◆ TASK REQUIREMENTS:
Using the data beneath this instruction, retype only the lines from the one that contains "Q: What does rVV10" down to the one that contains "Q: What does HSE06 give for K5LiSbAs", both included, exactly as they appear.

[Entries taken from a collection]
Task: estimate the LDA result for GaAl4PAs4(100) (space group Imm2, #44) (8.0 Å thick layer).
Answer: theoretical band gap E_g 1.19 eV

Q: What does LDA give for a two-dimensional crystal of SiP (silicon monophosphide) (space group R-3m, #166) (3-layer slab)?
A: The theoretical band gap E_g is 0.56 eV.
In experiments on bulk SiP (Cmc21), the band gap is 1.71 eV.

Q: What does TASK give for Nb4W3(0001) (space group R-3m, #166) (6.5 Å thick layer)?
A: The theoretical band gap E_g is 0.00 eV.

Task: estimate the WC result for LiZrPtGa (space group F-43m).
Answer: theoretical band gap E_g 1.36 eV

Task: estimate the HSE06 result for the (010) surface of Cs2SiH2F4 (space group C2/m) (8.8 Å film).
Answer: theoretical band gap E_g 4.96 eV

Q: What does PBEsol+DMFT give for Pd3NiS8 (space group R-3m, #166)?
A: The theoretical band gap E_g is 0.00 eV.

Q: What does rVV10 give for a two-dimensional crystal of VP2S6 (space group R3, #146) (1-layer)?
A: The theoretical band gap E_g is 0.00 eV.

Task: estimate the PBEsol result for ZrNbMn2 (space group Fm-3m, #225).
Answer: theoretical band gap E_g 0.00 eV

Q: What does r2SCAN give for PdAu3In2(001) (space group C2/m, #12) (8.9 Å thick layer)?
A: The theoretical band gap E_g is 0.00 eV.

Task: estimate the HSE12 result for Nb4GeSe8(001) (space group F-43m, #216) (5.2 Å thick layer).
Answer: theoretical band gap E_g 0.40 eV

Q: What does HSE06 give for K5LiSbAs (space group R3m, #160)?
A: The theoretical band gap E_g is 1.02 eV.

Q: What does HISS give for the (11-20) surface of PdCu (space group R-3m) (9.4 Å film)?
A: The theoretical band gap E_g is 0.00 eV.
In experiments on bulk PdCu (Pm-3m), the band gap is 0 eV (metallic, no gap).

Task: estimate the HSE06 result for CaHfN2(11-20) (space group R-3m, #166) (11.4 Å thick layer).
Answer: theoretical band gap E_g 1.63 eV

Q: What does HSE06 give for the (101) surface of NbRu5Al4 (space group P4/mmm) (8.9 Å film)?
A: The theoretical band gap E_g is 0.00 eV.

Task: estimate the PBEsol+D3 result for Li2SnF6 (lithium hexafluorostannate) (space group P321, #150).
Answer: theoretical band gap E_g 5.57 eV

Q: What does PBEsol give for PtAu3 (space group I4/mmm, #139)?
A: The theoretical band gap E_g is 0.00 eV.

Q: What does HSE06 give for ordered MgSe0.8Te0.2 (space group I-4m2, #119)?
A: The theoretical band gap E_g is 2.78 eV.

Q: What does r2SCAN give for Sr2Ca6Ir (space group Fm-3m, #225)?
A: The theoretical band gap E_g is 0.00 eV.

Task: estimate the r2SCAN result for InBSb2 (space group P3m1, #156).
Answer: theoretical band gap E_g 0.00 eV

Task: estimate the HSE06 result for LaAgPb(11-20) (space group P63mc, #186) (4.9 Å thick layer).
Answer: theoretical band gap E_g 0.43 eV

Q: What does HSEsol give for NiAg2Cu4 (space group R3m, #160)?
A: The theoretical band gap E_g is 0.00 eV.

Q: What does HSE06 give for AlB2N2P(100) (space group I-4m2, #119) (7.4 Å thick layer)?
A: The theoretical band gap E_g is 0.98 eV.

Task: estimate the PBEsol result for Ti3VC2P2(11-20) (space group P3m1, #156) (4.7 Å thick layer).
Answer: theoretical band gap E_g 0.00 eV

Q: What does r2SCAN+rVV10 give for V4CrIr5 (space group P4/mmm)?
A: The theoretical band gap E_g is 0.00 eV.

Task: estimate the rVV10 result for a two-dimensional crystal of USeO5 (space group P21/m, #11) (2-layer slab).
Answer: theoretical band gap E_g 1.99 eV

Task: estimate the TASK result for CaCu2As2 (space group P-3m1, #164).
Answer: theoretical band gap E_g 0.00 eV

Task: estimate the HSE06 result for CaSn2Se3(010) (space group C2/m, #12) (19.0 Å thick layer).
Answer: theoretical band gap E_g 0.75 eV

Q: What does HSE06 give for FrAuI2Cl(100) (space group I4/mmm, #139) (4.1 Å thick layer)?
A: The theoretical band gap E_g is 1.62 eV.

Task: estimate the HSEsol result for AuSn (space group Pnma, #62).
Answer: theoretical band gap E_g 0.00 eV
In experiments on AuSn (B8_1, P63/mmc), the band gap is 0 eV (a metal, no gap).

Q: What does r2SCAN+D3(BJ) give for the (100) surface of YScSi (space group I4/mmm) (8.3 Å film)?
A: The theoretical band gap E_g is 0.00 eV.

Q: What does PBEsol give for the (001) surface of Rh6Zn5B (space group Immm) (12.2 Å film)?
A: The theoretical band gap E_g is 0.00 eV.

Q: What does HSE06 give for BaCrS3(10-10) (space group P63/mmc, #194) (17.1 Å thick layer)?
A: The theoretical band gap E_g is 0.00 eV.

◆ WRITTEN SOLUTION:
Q: What does rVV10 give for a two-dimensional crystal of VP2S6 (space group R3, #146) (1-layer)?
A: The theoretical band gap E_g is 0.00 eV.

Task: estimate the PBEsol result for ZrNbMn2 (space group Fm-3m, #225).
Answer: theoretical band gap E_g 0.00 eV

Q: What does r2SCAN give for PdAu3In2(001) (space group C2/m, #12) (8.9 Å thick layer)?
A: The theoretical band gap E_g is 0.00 eV.

Task: estimate the HSE12 result for Nb4GeSe8(001) (space group F-43m, #216) (5.2 Å thick layer).
Answer: theoretical band gap E_g 0.40 eV

Q: What does HSE06 give for K5LiSbAs (space group R3m, #160)?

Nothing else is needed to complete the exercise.